Task item> Go through the records below and show every line with the string "level".

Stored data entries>
──────────────────────────────

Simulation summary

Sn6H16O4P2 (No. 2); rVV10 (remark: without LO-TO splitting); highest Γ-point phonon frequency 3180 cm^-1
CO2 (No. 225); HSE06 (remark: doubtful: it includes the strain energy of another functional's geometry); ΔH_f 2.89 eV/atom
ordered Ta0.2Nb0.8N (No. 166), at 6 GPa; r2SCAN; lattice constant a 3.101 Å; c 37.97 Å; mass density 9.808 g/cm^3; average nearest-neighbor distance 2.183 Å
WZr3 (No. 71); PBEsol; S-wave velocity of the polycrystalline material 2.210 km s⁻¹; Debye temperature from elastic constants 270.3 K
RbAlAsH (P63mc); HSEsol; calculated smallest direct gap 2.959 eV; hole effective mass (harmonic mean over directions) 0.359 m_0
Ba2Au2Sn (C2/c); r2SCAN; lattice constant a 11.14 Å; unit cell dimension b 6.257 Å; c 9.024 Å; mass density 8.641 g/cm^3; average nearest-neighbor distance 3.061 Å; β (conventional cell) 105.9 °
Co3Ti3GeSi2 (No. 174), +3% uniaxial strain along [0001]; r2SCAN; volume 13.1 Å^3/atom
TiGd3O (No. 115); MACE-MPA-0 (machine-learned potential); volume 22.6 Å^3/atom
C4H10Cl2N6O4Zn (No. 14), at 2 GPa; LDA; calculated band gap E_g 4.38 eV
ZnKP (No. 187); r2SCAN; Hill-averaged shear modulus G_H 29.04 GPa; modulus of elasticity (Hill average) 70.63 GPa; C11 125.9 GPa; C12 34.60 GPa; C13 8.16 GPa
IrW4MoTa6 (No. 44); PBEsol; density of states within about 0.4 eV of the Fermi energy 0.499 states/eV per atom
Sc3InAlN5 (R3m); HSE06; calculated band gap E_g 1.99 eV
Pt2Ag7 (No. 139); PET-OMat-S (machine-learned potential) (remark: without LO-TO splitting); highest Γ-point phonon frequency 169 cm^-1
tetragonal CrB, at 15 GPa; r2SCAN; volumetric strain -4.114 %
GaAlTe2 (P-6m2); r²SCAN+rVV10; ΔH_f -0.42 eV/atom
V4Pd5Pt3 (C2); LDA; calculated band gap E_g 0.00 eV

──────────────────────────────

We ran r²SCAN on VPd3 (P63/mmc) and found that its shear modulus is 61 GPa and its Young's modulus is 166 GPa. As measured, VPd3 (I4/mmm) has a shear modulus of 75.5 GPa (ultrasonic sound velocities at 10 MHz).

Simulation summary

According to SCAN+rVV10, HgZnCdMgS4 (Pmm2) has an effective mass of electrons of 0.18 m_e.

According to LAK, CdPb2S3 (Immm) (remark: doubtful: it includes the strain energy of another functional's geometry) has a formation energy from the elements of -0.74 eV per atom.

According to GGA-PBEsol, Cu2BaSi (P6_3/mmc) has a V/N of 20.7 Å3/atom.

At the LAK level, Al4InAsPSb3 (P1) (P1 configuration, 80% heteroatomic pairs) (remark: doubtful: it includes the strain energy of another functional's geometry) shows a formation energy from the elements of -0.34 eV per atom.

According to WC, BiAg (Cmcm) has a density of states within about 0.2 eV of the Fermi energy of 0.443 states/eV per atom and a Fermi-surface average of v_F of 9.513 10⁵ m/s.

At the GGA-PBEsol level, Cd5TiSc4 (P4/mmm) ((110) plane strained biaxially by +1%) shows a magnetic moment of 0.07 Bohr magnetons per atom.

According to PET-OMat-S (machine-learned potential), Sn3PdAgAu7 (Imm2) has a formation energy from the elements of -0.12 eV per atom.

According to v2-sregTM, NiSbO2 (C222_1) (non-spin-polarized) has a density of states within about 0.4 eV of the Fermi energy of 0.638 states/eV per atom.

──────────────────────────────

Response box>
At the LAK level, Al4InAsPSb3 (P1) (P1 configuration, 80% heteroatomic pairs) (remark: doubtful: it includes the strain energy of another functional's geometry) shows a formation energy from the elements of -0.34 eV per atom.
At the GGA-PBEsol level, Cd5TiSc4 (P4/mmm) ((110) plane strained biaxially by +1%) shows a magnetic moment of 0.07 Bohr magnetons per atom.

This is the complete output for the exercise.